§ What is being asked
Without changing anything, copy out each entry.

§ Stored data entries
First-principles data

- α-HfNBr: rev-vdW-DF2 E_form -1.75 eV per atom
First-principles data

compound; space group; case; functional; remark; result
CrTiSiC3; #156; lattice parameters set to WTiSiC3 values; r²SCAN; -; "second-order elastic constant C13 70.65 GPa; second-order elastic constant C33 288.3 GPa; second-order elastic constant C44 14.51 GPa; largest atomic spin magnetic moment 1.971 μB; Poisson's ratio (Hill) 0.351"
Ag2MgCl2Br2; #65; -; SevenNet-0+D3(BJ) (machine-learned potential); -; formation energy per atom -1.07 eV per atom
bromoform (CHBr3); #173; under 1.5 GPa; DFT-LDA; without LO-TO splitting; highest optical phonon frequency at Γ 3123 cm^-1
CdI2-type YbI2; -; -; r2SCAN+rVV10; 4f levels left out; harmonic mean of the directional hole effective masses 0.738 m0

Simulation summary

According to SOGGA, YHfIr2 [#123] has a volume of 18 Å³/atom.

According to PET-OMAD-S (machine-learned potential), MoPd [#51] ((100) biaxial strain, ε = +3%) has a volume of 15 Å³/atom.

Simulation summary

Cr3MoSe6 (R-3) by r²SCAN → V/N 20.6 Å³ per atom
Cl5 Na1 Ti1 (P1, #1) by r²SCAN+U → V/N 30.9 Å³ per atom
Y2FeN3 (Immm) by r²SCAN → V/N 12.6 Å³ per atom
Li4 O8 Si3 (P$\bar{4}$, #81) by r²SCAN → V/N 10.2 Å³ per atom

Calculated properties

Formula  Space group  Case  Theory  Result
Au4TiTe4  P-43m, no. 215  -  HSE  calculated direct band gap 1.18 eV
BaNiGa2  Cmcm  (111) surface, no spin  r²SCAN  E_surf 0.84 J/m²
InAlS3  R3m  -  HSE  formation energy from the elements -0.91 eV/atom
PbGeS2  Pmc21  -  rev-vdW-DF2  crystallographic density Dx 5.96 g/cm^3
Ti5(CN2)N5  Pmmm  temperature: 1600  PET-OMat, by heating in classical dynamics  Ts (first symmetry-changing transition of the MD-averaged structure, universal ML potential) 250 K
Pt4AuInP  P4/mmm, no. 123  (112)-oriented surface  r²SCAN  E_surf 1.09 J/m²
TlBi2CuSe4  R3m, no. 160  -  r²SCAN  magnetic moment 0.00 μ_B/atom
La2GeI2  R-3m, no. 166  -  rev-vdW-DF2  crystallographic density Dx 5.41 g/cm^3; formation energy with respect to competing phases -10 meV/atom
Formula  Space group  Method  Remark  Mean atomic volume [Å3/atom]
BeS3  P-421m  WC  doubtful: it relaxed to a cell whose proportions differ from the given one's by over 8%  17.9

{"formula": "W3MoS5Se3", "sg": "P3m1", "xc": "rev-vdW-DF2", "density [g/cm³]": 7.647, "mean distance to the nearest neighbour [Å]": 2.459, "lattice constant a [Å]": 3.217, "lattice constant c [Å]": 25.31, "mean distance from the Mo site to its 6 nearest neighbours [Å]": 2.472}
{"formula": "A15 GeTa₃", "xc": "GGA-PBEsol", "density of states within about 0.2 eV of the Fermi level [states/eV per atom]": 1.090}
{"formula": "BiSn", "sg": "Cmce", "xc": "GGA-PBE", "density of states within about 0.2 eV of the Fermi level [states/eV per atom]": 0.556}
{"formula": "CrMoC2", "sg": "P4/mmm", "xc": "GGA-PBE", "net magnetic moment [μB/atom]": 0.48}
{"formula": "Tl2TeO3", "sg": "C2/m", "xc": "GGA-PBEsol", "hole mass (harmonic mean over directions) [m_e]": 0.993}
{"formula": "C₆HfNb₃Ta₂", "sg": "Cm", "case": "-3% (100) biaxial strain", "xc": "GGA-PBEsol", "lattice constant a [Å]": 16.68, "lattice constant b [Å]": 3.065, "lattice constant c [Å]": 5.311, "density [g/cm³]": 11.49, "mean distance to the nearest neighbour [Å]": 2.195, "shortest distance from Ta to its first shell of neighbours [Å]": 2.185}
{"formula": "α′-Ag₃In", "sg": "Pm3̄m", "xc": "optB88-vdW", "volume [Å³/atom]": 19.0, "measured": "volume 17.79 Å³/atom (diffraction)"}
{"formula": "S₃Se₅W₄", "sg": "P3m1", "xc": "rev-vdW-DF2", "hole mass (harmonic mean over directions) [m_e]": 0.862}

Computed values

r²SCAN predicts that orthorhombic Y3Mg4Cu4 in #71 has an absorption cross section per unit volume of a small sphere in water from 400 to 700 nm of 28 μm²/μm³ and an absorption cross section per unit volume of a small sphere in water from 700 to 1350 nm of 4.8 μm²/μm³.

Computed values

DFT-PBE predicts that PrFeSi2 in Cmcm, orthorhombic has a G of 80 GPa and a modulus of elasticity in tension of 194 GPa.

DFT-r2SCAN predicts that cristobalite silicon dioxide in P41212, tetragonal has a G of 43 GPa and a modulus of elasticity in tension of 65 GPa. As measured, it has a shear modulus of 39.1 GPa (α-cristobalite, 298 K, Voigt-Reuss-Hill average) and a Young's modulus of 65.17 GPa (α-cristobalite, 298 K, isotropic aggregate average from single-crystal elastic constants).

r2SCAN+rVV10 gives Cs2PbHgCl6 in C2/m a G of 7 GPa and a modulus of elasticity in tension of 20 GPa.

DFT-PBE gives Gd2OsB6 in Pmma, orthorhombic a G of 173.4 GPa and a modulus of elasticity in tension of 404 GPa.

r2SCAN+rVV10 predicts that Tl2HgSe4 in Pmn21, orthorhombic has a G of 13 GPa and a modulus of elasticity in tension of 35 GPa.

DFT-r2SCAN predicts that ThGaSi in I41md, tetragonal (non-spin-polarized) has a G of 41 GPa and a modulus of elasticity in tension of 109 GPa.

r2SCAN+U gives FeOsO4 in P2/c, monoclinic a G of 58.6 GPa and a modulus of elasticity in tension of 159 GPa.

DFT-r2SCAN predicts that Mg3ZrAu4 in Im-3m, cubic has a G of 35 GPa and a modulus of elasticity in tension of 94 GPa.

§ Written solution
First-principles data

- α-HfNBr: rev-vdW-DF2 E_form -1.75 eV per atom
First-principles data

compound; space group; case; functional; remark; result
CrTiSiC3; #156; lattice parameters set to WTiSiC3 values; r²SCAN; -; "second-order elastic constant C13 70.65 GPa; second-order elastic constant C33 288.3 GPa; second-order elastic constant C44 14.51 GPa; largest atomic spin magnetic moment 1.971 μB; Poisson's ratio (Hill) 0.351"
Ag2MgCl2Br2; #65; -; SevenNet-0+D3(BJ) (machine-learned potential); -; formation energy per atom -1.07 eV per atom
bromoform (CHBr3); #173; under 1.5 GPa; DFT-LDA; without LO-TO splitting; highest optical phonon frequency at Γ 3123 cm^-1
CdI2-type YbI2; -; -; r2SCAN+rVV10; 4f levels left out; harmonic mean of the directional hole effective masses 0.738 m0

Simulation summary

According to SOGGA, YHfIr2 [#123] has a volume of 18 Å³/atom.

According to PET-OMAD-S (machine-learned potential), MoPd [#51] ((100) biaxial strain, ε = +3%) has a volume of 15 Å³/atom.

Simulation summary

Cr3MoSe6 (R-3) by r²SCAN → V/N 20.6 Å³ per atom
Cl5 Na1 Ti1 (P1, #1) by r²SCAN+U → V/N 30.9 Å³ per atom
Y2FeN3 (Immm) by r²SCAN → V/N 12.6 Å³ per atom
Li4 O8 Si3 (P$\bar{4}$, #81) by r²SCAN → V/N 10.2 Å³ per atom

Calculated properties

Formula  Space group  Case  Theory  Result
Au4TiTe4  P-43m, no. 215  -  HSE  calculated direct band gap 1.18 eV
BaNiGa2  Cmcm  (111) surface, no spin  r²SCAN  E_surf 0.84 J/m²
InAlS3  R3m  -  HSE  formation energy from the elements -0.91 eV/atom
PbGeS2  Pmc21  -  rev-vdW-DF2  crystallographic density Dx 5.96 g/cm^3
Ti5(CN2)N5  Pmmm  temperature: 1600  PET-OMat, by heating in classical dynamics  Ts (first symmetry-changing transition of the MD-averaged structure, universal ML potential) 250 K
Pt4AuInP  P4/mmm, no. 123  (112)-oriented surface  r²SCAN  E_surf 1.09 J/m²
TlBi2CuSe4  R3m, no. 160  -  r²SCAN  magnetic moment 0.00 μ_B/atom
La2GeI2  R-3m, no. 166  -  rev-vdW-DF2  crystallographic density Dx 5.41 g/cm^3; formation energy with respect to competing phases -10 meV/atom
Formula  Space group  Method  Remark  Mean atomic volume [Å3/atom]
BeS3  P-421m  WC  doubtful: it relaxed to a cell whose proportions differ from the given one's by over 8%  17.9

{"formula": "W3MoS5Se3", "sg": "P3m1", "xc": "rev-vdW-DF2", "density [g/cm³]": 7.647, "mean distance to the nearest neighbour [Å]": 2.459, "lattice constant a [Å]": 3.217, "lattice constant c [Å]": 25.31, "mean distance from the Mo site to its 6 nearest neighbours [Å]": 2.472}
{"formula": "A15 GeTa₃", "xc": "GGA-PBEsol", "density of states within about 0.2 eV of the Fermi level [states/eV per atom]": 1.090}
{"formula": "BiSn", "sg": "Cmce", "xc": "GGA-PBE", "density of states within about 0.2 eV of the Fermi level [states/eV per atom]": 0.556}
{"formula": "CrMoC2", "sg": "P4/mmm", "xc": "GGA-PBE", "net magnetic moment [μB/atom]": 0.48}
{"formula": "Tl2TeO3", "sg": "C2/m", "xc": "GGA-PBEsol", "hole mass (harmonic mean over directions) [m_e]": 0.993}
{"formula": "C₆HfNb₃Ta₂", "sg": "Cm", "case": "-3% (100) biaxial strain", "xc": "GGA-PBEsol", "lattice constant a [Å]": 16.68, "lattice constant b [Å]": 3.065, "lattice constant c [Å]": 5.311, "density [g/cm³]": 11.49, "mean distance to the nearest neighbour [Å]": 2.195, "shortest distance from Ta to its first shell of neighbours [Å]": 2.185}
{"formula": "α′-Ag₃In", "sg": "Pm3̄m", "xc": "optB88-vdW", "volume [Å³/atom]": 19.0, "measured": "volume 17.79 Å³/atom (diffraction)"}
{"formula": "S₃Se₅W₄", "sg": "P3m1", "xc": "rev-vdW-DF2", "hole mass (harmonic mean over directions) [m_e]": 0.862}

Computed values

r²SCAN predicts that orthorhombic Y3Mg4Cu4 in #71 has an absorption cross section per unit volume of a small sphere in water from 400 to 700 nm of 28 μm²/μm³ and an absorption cross section per unit volume of a small sphere in water from 700 to 1350 nm of 4.8 μm²/μm³.

Computed values

DFT-PBE predicts that PrFeSi2 in Cmcm, orthorhombic has a G of 80 GPa and a modulus of elasticity in tension of 194 GPa.

DFT-r2SCAN predicts that cristobalite silicon dioxide in P41212, tetragonal has a G of 43 GPa and a modulus of elasticity in tension of 65 GPa. As measured, it has a shear modulus of 39.1 GPa (α-cristobalite, 298 K, Voigt-Reuss-Hill average) and a Young's modulus of 65.17 GPa (α-cristobalite, 298 K, isotropic aggregate average from single-crystal elastic constants).

r2SCAN+rVV10 gives Cs2PbHgCl6 in C2/m a G of 7 GPa and a modulus of elasticity in tension of 20 GPa.

DFT-PBE gives Gd2OsB6 in Pmma, orthorhombic a G of 173.4 GPa and a modulus of elasticity in tension of 404 GPa.

r2SCAN+rVV10 predicts that Tl2HgSe4 in Pmn21, orthorhombic has a G of 13 GPa and a modulus of elasticity in tension of 35 GPa.

DFT-r2SCAN predicts that ThGaSi in I41md, tetragonal (non-spin-polarized) has a G of 41 GPa and a modulus of elasticity in tension of 109 GPa.

r2SCAN+U gives FeOsO4 in P2/c, monoclinic a G of 58.6 GPa and a modulus of elasticity in tension of 159 GPa.

DFT-r2SCAN predicts that Mg3ZrAu4 in Im-3m, cubic has a G of 35 GPa and a modulus of elasticity in tension of 94 GPa.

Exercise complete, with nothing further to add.